Many details remain to be released, but this proposal would dramatically and adversely affect the building and preservation of affordable housing in California.

In 2019 alone, the California Tax Credit Allocation Committee (CTCAC) awarded $73 million in state LIHTCs, with an average per property of $2.7 million. CTCAC made similar award amounts in the recent past.

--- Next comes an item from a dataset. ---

Simulation summary

LaGdPtTe3 [Cmcm] was studied in r2SCAN, where its magnetic moment equals 0.0 μ_B/atom. monoclinic KCoCl₃ [C2/c] was studied in r²SCAN+rVV10, where its crystallographic density D_x equals 2.51 g cm⁻³ and its energy of cohesion equals 3.38 eV atom⁻¹. Sc2P [R-3m] was studied in r2SCAN, where its formation energy per atom equals -1.1 eV atom⁻¹. cubic NaBiS₂ [Fd3̄m] was studied in PBE, where its crystallographic density D_x equals 5.04 g cm⁻³ and its energy of cohesion equals 3.19 eV atom⁻¹. Within r2SCAN, orthorhombic CrThS₃ [Pnma] is found to have a cell volume per atom of 21 Å³/atom. chlorargyrite (AgCl) was studied in DD-RSH-CAM with spin-orbit coupling, where its calculated difference between the lowest direct and fundamental band gaps (E_dir − E_g) in DD-RSH-CAM equals 2.02 eV. orthorhombic Li₃CoO₄ [Cmmm] was studied in r²SCAN+U, where its calculated electronic band gap equals 0.9 eV. Within HSE06, orthorhombic SrSm₂BeO₅ [Pna2₁] is found to have a formation energy per atom of -3.2 eV atom⁻¹. Within r²SCAN+rVV10, rhombohedral Tl₂Zr(BO₃)₂ [R3̄] (no spin) is found to have a formation energy per atom of -2.4 eV atom⁻¹. Within PBE, tetragonal BaYCo₂O₅ [P4/mmm] is found to have a formation energy per atom of -2.0 eV atom⁻¹. Experimentally, BaYCo2O5 (P4/mmm) has a formation enthalpy of -2044 kJ/mol (with 5.018 oxygen atoms per formula unit, at 298 K, by solution calorimetry). tetragonal Rb₂PtCl₄ [P4/mmm] (compare: mixture) was studied in RPBE, where its RPBE equilibrium volume equals 38.31 Å³/atom and its ΔE_f (RPBE) equals -1.355 eV atom⁻¹. Within PBE, tetragonal MgFe₂Ge₂ [I4/mmm] is found to have a crystallographic density D_x of 6.01 g cm⁻³, an energy above the convex hull of competing phases of 128 meV atom⁻¹, an energy of cohesion of 3.81 eV atom⁻¹ and a density of states at the Fermi level of 0.58 per eV per atom. tetragonal LiRh₂Si₂ [P4/mbm] was studied in r2SCAN, where its shear modulus G equals 76 GPa and its modulus of elasticity in tension equals 201 GPa. Within r2SCAN, monoclinic KMnCr₂S₅ [C2/m] is found to have a magnetic moment of 0.0 μ_B/atom. Within PBE, tetragonal Eu₄CdS₅ [I4/m] is found to have a formation energy per atom of -1.8 eV atom⁻¹. orthorhombic Rb₄N₅(N₃)Br₂ [Amm2] was studied in HSE06, where its calculated electronic band gap equals 5.0 eV.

The state LIHTC flows to investors over four years.

According to CTCAC, only 16 investors claimed state LIHTC in 2018. Given that the state is proposing to make $500 million in state LIHTC available in 2020, not to mention the expected state tax credit claims in 2020 for prior investments, a $5 million dollar annual limit would severely adversely affect LIHTC equity pricing. 

If enacted, many existing investors would be required to defer claiming a portion of the tax credits for at least three years.  Many of these existing investors would likely attempt to sell some of their current California LIHTC investments, further adversely affecting equity pricing.

This development will be even more troubling if other states follow California’s example. Other states are facing similar budget challenges also have large, important state LIHTC programs and other economic development tax credit incentives. The concept has precedent from the Great Recession in 2009; several legislatures enacted similar limits.

Advocacy efforts are underway to address the effects of the proposal, including a possible exemption for state LIHTCs.